Exercise description: Exactly as they appear below, repeat the lines from the one with "Ga₂BPAs₂ [Imm2], ε_biax" through the one with "In₂Cu₅ [Cccm] by", and no others.

########################################

First-principles data

Mo₅Ta₂ [R-3m] by r2SCAN meta-GGA -> volume 16.3 Å³/atom
GaInSTe [Ima2], P = 4.5 GPa by TASK -> hole mass (harmonic mean over directions) 0.204 m_e
AsSe₂ [C2/m], P = 8 GPa by DFT (PBEsol) -> computed band gap 0.00 eV
Ga₂BPAs₂ [Imm2], ε_biax = +3% in the (001) plane by HSE06 hybrid DFT -> mean electron effective mass 0.30 m_e
BaSiP₂O₈ [C2/m], ε_biax = -2.4% in the (001) plane by DD-RSH-CAM -> computed band gap 9.83 eV
In₂CS [I-42d], +3% [110] uniaxial strain by r2SCAN meta-GGA -> volume 21.0 Å³/atom
SnMg₂SiN₄ [I-42m], [001] axis strained by +1%, remaining dimensions unchanged by DSH -> computed band gap 3.18 eV
C16H20S2 [P-1] by r2SCAN+D3(BJ) -> volume 9.1 Å³/atom
TlGeS3 [P-31m] by r2SCAN+rVV10 -> formation energy -0.32 eV/atom
NbWCN [Pm], -1.5% biaxial strain in the (001) plane, other dimensions held by r2SCAN meta-GGA -> mean distance to the nearest neighbour 1.969 Å, shortest distance from W to its first shell of neighbours 1.932 Å, longest distance from W to its first shell of neighbours 2.092 Å
C2As2F12N2Te4 [P21/c], at 0.5 GPa by rVV10 (remark: doubtful) -> hole mass (harmonic mean over directions) 2.893 m_e
YLuSi2 [Amm2] by DFT (PBEsol) -> lowest optical phonon at the zone centre (negative if imaginary) 130.7 cm⁻¹
wurtzite aluminum arsenide, +1% [0001] uniaxial strain by rVV10 -> computed band gap 1.42 eV; vs measured: unstrained AlAs (F-43m): band gap 2.16 eV
In₂Cu₅ [Cccm] by r2SCAN+rVV10 -> computed band gap 0.00 eV
8H-silicon carbide [P6₃mc], ε_biax = -0.8% in the (11-20) plane by HSE06 hybrid DFT -> computed smallest direct gap 3.866 eV, hole mass (harmonic mean over directions) 0.568 m_e, energy relative to the unstrained cell 2.448 meV/atom, mean in-plane stress, positive in tension -4.752 GPa; vs measured: unstrained SiC (alpha, wurtzite, P63mc): hole mass 1 m_e (300 K); unstrained SiC (cubic, F-43m): smallest direct gap 6.0 eV (300 K)
HfScMg [I4mm] by MS2 -> volume 22.6 Å³/atom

########################################

Completed exercise:
Ga₂BPAs₂ [Imm2], ε_biax = +3% in the (001) plane by HSE06 hybrid DFT -> mean electron effective mass 0.30 m_e
BaSiP₂O₈ [C2/m], ε_biax = -2.4% in the (001) plane by DD-RSH-CAM -> computed band gap 9.83 eV
In₂CS [I-42d], +3% [110] uniaxial strain by r2SCAN meta-GGA -> volume 21.0 Å³/atom
SnMg₂SiN₄ [I-42m], [001] axis strained by +1%, remaining dimensions unchanged by DSH -> computed band gap 3.18 eV
C16H20S2 [P-1] by r2SCAN+D3(BJ) -> volume 9.1 Å³/atom
TlGeS3 [P-31m] by r2SCAN+rVV10 -> formation energy -0.32 eV/atom
NbWCN [Pm], -1.5% biaxial strain in the (001) plane, other dimensions held by r2SCAN meta-GGA -> mean distance to the nearest neighbour 1.969 Å, shortest distance from W to its first shell of neighbours 1.932 Å, longest distance from W to its first shell of neighbours 2.092 Å
C2As2F12N2Te4 [P21/c], at 0.5 GPa by rVV10 (remark: doubtful) -> hole mass (harmonic mean over directions) 2.893 m_e
YLuSi2 [Amm2] by DFT (PBEsol) -> lowest optical phonon at the zone centre (negative if imaginary) 130.7 cm⁻¹
wurtzite aluminum arsenide, +1% [0001] uniaxial strain by rVV10 -> computed band gap 1.42 eV; vs measured: unstrained AlAs (F-43m): band gap 2.16 eV
In₂Cu₅ [Cccm] by r2SCAN+rVV10 -> computed band gap 0.00 eV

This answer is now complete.